Boosting Contrastive Learning with Relation Knowledge Distillation
This addresses the problem of semantic collapse in lightweight models for self-supervised learning, representing an incremental improvement in domain-specific applications.
The paper tackles the performance gap between self-supervised and supervised methods in lightweight models by proposing a relation-wise contrastive paradigm with Relation Knowledge Distillation, which improves linear evaluation on AlexNet from 44.7% to 50.1%, approaching supervised performance of 50.5%.
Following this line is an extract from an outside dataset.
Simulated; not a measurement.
{"formula": "YMgNi4", "space_group": "F-43m", "property": "surface energy and work function", "of": {"face": "(3 1 1)", "terminations": ["half a plane of Ni, with Y at 0.79 Å beneath it as cut", "half a plane of Ni, with Mg at 0.78 Å beneath it as cut"]}, "method": {"name": "r²SCAN on a slab", "program": "dft", "known_error": "In our r²SCAN tests on four faces of Fe and Ni, work functions were 0.25 to 1.0 eV too low, and Fe's mean surface energy matched measurement; other magnets' are untested."}, "notes": ["The slab was started in the crystal's magnetic order, and no other was tried at the face.", "The surface stress is rough: in our test on one face of a metal, it went from 0.8 to 1.9 N/m with the mesh and the thickness.", "The cut leaves half of one plane on each side, and a face that ends in a whole plane can have very different values.", "The cut breaks 18.8 Mg–Ni (2.88 Å), 18.8 Y–Ni (2.88 Å), 17.5 Ni–Ni (2.43 to 2.48 Å) and 7.5 Y–Mg (3.01 Å) bonds per nm², for the two new faces together.", "The slab's two sides differ, so its energy and stress are their means, and any pair of numbers is in the order of the terminations.", "The slab is bare and stoichiometric. A learned potential (PET-OMat) chose its cut and starting positions, from which r²SCAN relaxed it, with its middle held. A reconstruction may have been missed, and no other thickness was tried."], "caution": "The crystal's structure or ground state is in some doubt; see the notes after the results.", "values": {"mean_surface_energy_J_per_m2": 1.82, "work_function_eV": [3.57, 4.01], "mean_tensile_surface_stress_averaged_over_directions_N_per_m": 1.7, "outer_atoms_move_out_from_slab_middle_A": [{"Ni": -0.25}, {"Ni": -0.27}]}, "structure": {"cell": {"a": 6.944}, "sites": [["Y", "4a", 0, 0, 0], ["Mg", "4c", 0.25, 0.25, 0.25], ["Ni", "16e", 0.6236, 0.6236, 0.6236]], "relaxed_in": "r²SCAN", "starting_structure": "a calculated one from the Materials Project", "slab": {"atoms": 60, "thickness_A": 10.5, "surface_cell": {"a": 8.5, "b": 9.82, "gamma": 73.2}}}, "ground_state": {"method": "r²SCAN", "program": "dft", "energy_above_hull_meV_per_atom": 0, "magnetic_order": "ferromagnetic", "kind_of_order_is_decided_in_this_method": false}, "notes_on_the_results": {"notes": ["Another cut of this face gives 1.81 J/m², as the mean of its two sides.", "The remaining notes are on the crystal's structure and ground state.", "The magnetic order is undecided, since the lowest states are too close to rank with confidence. DFT often gives a metal weak moments that the real one lacks, so this one's may not be real."]}, "run_times": {"this_property": ["The learned potential PET-OMat, first guess at the structure, which DFT may not use (6 atoms): 7 s on 4 vCPUs (AMD EPYC).", "The learned potential PET-OMat, screening and relaxations of candidate slabs, 3 runs (at most 96 atoms): from 58 s (1 face) to 2.5 min (7 faces) on 16 vCPUs (AMD EPYC), summing to 4.5 min.", "r²SCAN relaxation in a fixed cell, 8 runs (spin-polarised, cell with vacuum, 4 steps): from 47 s (18 atoms, 64 k-points) to 3.9 min (60 atoms, 20 k-points) on 16 vCPUs, summing to 14 min.", "r²SCAN single point, 12 runs (spin-polarised): from 18 s (18 atoms, 121 k-points, cell with vacuum) to 4.9 min (60 atoms, 42 k-points, cell with vacuum) on 16 vCPUs, summing to 22 min.", "r²SCAN single point, 2 runs (6 atoms, spin-polarised): 2.6 min (2,057 k-points) and 3.1 min (2,299 k-points) on 4 vCPUs (Intel Xeon).", "Together these used 11 vCPU-hours.", "These runs were for 8 cuts of its faces together."]}}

While self-supervised representation learning (SSL) has proved to be effective in the large model, there is still a huge gap between the SSL and supervised method in the lightweight model when following the same solution. We delve into this problem and find that the lightweight model is prone to collapse in semantic space when simply performing instance-wise contrast. To address this issue, we propose a relation-wise contrastive paradigm with Relation Knowledge Distillation (ReKD). We introduce a heterogeneous teacher to explicitly mine the semantic information and transferring a novel relation knowledge to the student (lightweight model). The theoretical analysis supports our main concern about instance-wise contrast and verify the effectiveness of our relation-wise contrastive learning. Extensive experimental results also demonstrate that our method achieves significant improvements on multiple lightweight models. Particularly, the linear evaluation on AlexNet obviously improves the current state-of-art from 44.7% to 50.1%, which is the first work to get close to the supervised 50.5%. Code will be made available.